=== TEXT SECTION ===
--- START ---
Although much of the antisemitic invective is confined to social media, it is nevertheless a worrying reflection of the beliefs and perspectives of significant numbers of citizens in the UK.
Ferrer described the phenomenon as “terrifying” for British Jews, while antisemitic incidents spiked by 16% in 2018, in particular during periods in which debate over allegations within the UK Labour Party was at its most intense.
Corbyn has done little, if anything, to curb the rise of antisemitism in his party, largely due to the fact that it stems from his very own world view and from people who are his supporters, allies and comrades.
So for example, despite the intense antisemitic vitriol that has been directed at MP Luciana Berger in recent months – one of the eight MPs to quit Labour and who is Jewish – Corbyn has not spoken to her since 2017, Ferrer points out.
Ferrer says that relations between the Jewish community and the Labour Party have gone “from bad to worse to desperate,” and are now “over” to all intents and purposes.
What the future holds for Labour is hard to say. The eight departed MPs appear to believe that the party is now irredeemable. If they had hope that it could be salvaged they would have likely stayed on, since the political odds of survival outside of the two main parties are very low and breaking with Labour has an act of finality about it.
The party is trailing badly in opinion polls despite the civil war currently raging in the ruling Conservative party, and so if Labour is defeated at the next election, whenever that may be, he may eventually be forced out and perhaps with him his fellow ideologues.
Until then, it seems certain that the Labour Party will remain mired in swamps of radicalism and antisemitism it has cast itself into.
--- END ---
=== TASKS AND EXERCISES ===
1. Using the text on antisemitism and the UK Labour Party, explain why the eight departed MPs would likely have stayed on if they had hope that the party could be salvaged. Keep it to one to three sentences.
2. By what percentage did antisemitic incidents spike in 2018, according to the text on antisemitism and the UK Labour Party?

=== SUPPLIED DATA ===
--- START ---
# Surrogate-model predictions for known or invented materials

Mg3Ge2O5(OH)4 homobilayer (parent space group 185)
functional: ML-r²SCAN+rVV10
--- END ---
=== SOLUTIONS BELOW ===
1. The political odds of survival outside of the two main parties are very low, and breaking with Labour has an act of finality about it.

2. 16%